One problem with buying two identical fridges is how do you tell them apart. Well, one simple way, a long tradition in cryogenic labs, is to name your cryostats, you know, like ships. This process is not going too well so far in our group, and I take full responsibility.
Well, it did not help that fridges came from Leiden Cryogenics with creative names like Frolov1 and Frolov2. It is of course not an unreasonable idea to name fridges after famous physicists, for example Sheldon and Leonard, but who is going to want to work in a theorist-fridge? (Keep in mind the terrible Pauli effect)
Neither did it help that the fridge labeled “2” arrived first. That created a lot of confusion as in -Which fridge are we talking about? The first one, you know – that arrived the second… For a while they were called Left and Right, but of course that depends on the point of view… They were also called ‘Vector’ and ‘Solenoid’ after the kind of magnet that they had, until the magnets got swapped. And it became a nightmare. The second fridge, you know the vector, I mean solenoid, the one that used to be a vector and that arrived the first and so it is called the second.
To make things absolutely clear, people started saying ‘The fridge that is closer to the pink box’ as opposed to ‘the one in the center of the lab’. But the pink box has wheels, and this is not an elegant naming system at all.
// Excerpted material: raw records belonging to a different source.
{"compound": "gas-phase dissociative ionization e⁻ + GaMe3(NHMe2) → GaMe3⁺ + HNMe2 + 2 e⁻", "method": "B2GP-PLYP-D3(BJ)//ωB97X-D3(BJ)", "remark": "not checked against measurements", "thermochemical threshold energy at 0 K [eV]": 9.43}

1. tetragonal Pd₂CuAg (space group P4/mmm, no. 123), (102) slab: RPA, on RPBE's structures (remark: relaxed again to a volume 8% larger than its try's) O adsorption energy (RPA) 1.09 eV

DFT results

crystal, space group, system, functional, remark, formation energy from the elements [eV/atom]
FeNb₂O₆, #12, -, r2SCAN+rVV10, -, -2.57
MoSeTe, Imm2, "sheet, 1 layer", r2SCAN+rVV10+SOC, doubtful: it includes the strain energy of another functional's geometry, -0.44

GaZn2Au8 (#12) by r2SCAN meta-GGA => 4p orbital population per Ga atom (occupied states) 2.5, DOS-weighted average of E − EF over occupied Ga 4p states -4.13 eV
Mn2O4H (#26) by r2SCAN+U => 3d orbital population per Mn atom (occupied states) 4.8, mean energy of the filled manganese 3d states measured from the valence band edge -3.89 eV, 2p orbital population per O atom (occupied states) 5.0, mean energy of the filled oxygen 2p states measured from the valence band edge -3.56 eV, 1s orbital population per H atom (occupied states) 0.3, mean energy of the filled hydrogen 1s states measured from the valence band edge -7.26 eV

One of my students proposed ‘Ying’ and ‘Yang’ as in the opposites that somehow attract and coexist, but it gave me the wrong feeling to have metaphysical forces acting on delicate scientific equipment.
So. I have to make a decision. I will call one of them Narwhal, because of the top-loading probes that stick out like a tusk of a narwhal.
And the other one shall be called… Narwhal2? Oh boy, here we go again.